Being itself is recreational.

More Dandruff

Brought joy to my life.

I'm more introverted. After reading philosophy and understanding just how smart some of these concepts are humbled me. Humbled me too much I thought I was smart once and now realise that I'm stupid beyond measure. I was faking the whole time off superficial knowledge on various banal topics. I Fucking hate the way I was so now remain quite so nobody notices the real me

I think reading Crime and Punishment cured me of my edgy phase

It's given me a little peace of mind - from time to time, at least. Whenever something happens in my life and a line from poetry or a novel floats into my head, it reminds me that I'm not alone, that other people have experienced these situations too, and that knowledge is soothing.

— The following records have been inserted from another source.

DFT results

Calculations on Co3B2 in C2/m with r2SCAN meta-GGA (remark: the magnetic order is undecided) yield a largest atomic magnetic moment of 1.37 μ_B, a magnetisation μ0M of 0.74 T, an absolute spin polarisation at the Fermi level of 50 % and an energy advantage of parallel spin alignment over the best alternative arrangement of 2 meV per magnetic atom.
With r2SCAN+rVV10, we obtain for SnSe3 in P2 an atomic volume of 27 Å³/atom.
With r2SCAN+U, we obtain for Ti3V10O16 in P1 a formation enthalpy of -2.5 eV per atom.
Calculations on Cr2ZnGe in Fm-3m with r2SCAN meta-GGA yield a calculated band gap of 0.0 eV.
With derived from AFQMC on cohesion (with the RPA's size correction), we obtain for Zn2OS in I-42d a correlation energy contribution to cohesion of 1.37 eV per atom.
With r2SCAN meta-GGA, we obtain for ordered Ta0.5Nb0.5O2 in I4_1md a magnetization M of 0.0 μB per atom.
Calculations on V4ZnSi3 in I4/mcm with r2SCAN meta-GGA (remark: the magnetic order is undecided) yield a magnetization M of 0.0 μB per atom.
With r2SCAN meta-GGA, we obtain for Ba2CuInS4 in P2_1/c a calculated minimum direct band gap of 1.72 eV.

Literature makes me feel a little more connected to the world around me, and to the other people in it. It draws connections between lives, and highlights their differences as well as their similarities. It's about nudging the guy in the next seat and saying "that's the way it is, isn't it?" Even if they don't agree. When I read something that I can relate to or that seems to resonate with my own life, I feel a little thrill of connection with other human beings, with strangers, and know that we're all struggling through this mess as blind as one another, and that we're all going to be okay.

>and that we're all gonna be ok
Sorry, what?

I agree with the rest of the post.

Well, if you prefer, that we're all equally fucked. Just trying to be optimistic.

I wish my friend would learn a lesson or two from you. He thinks he knows everything, but in reality, it's nothing but charisma. He doesn't really know what he's talking about and knocks down those who actually are knowledgeable on whatever subject is brought up.

I read the Frankfurt School stuff so I could be a good goy. When the jews start killing Whites, I hope they spare me.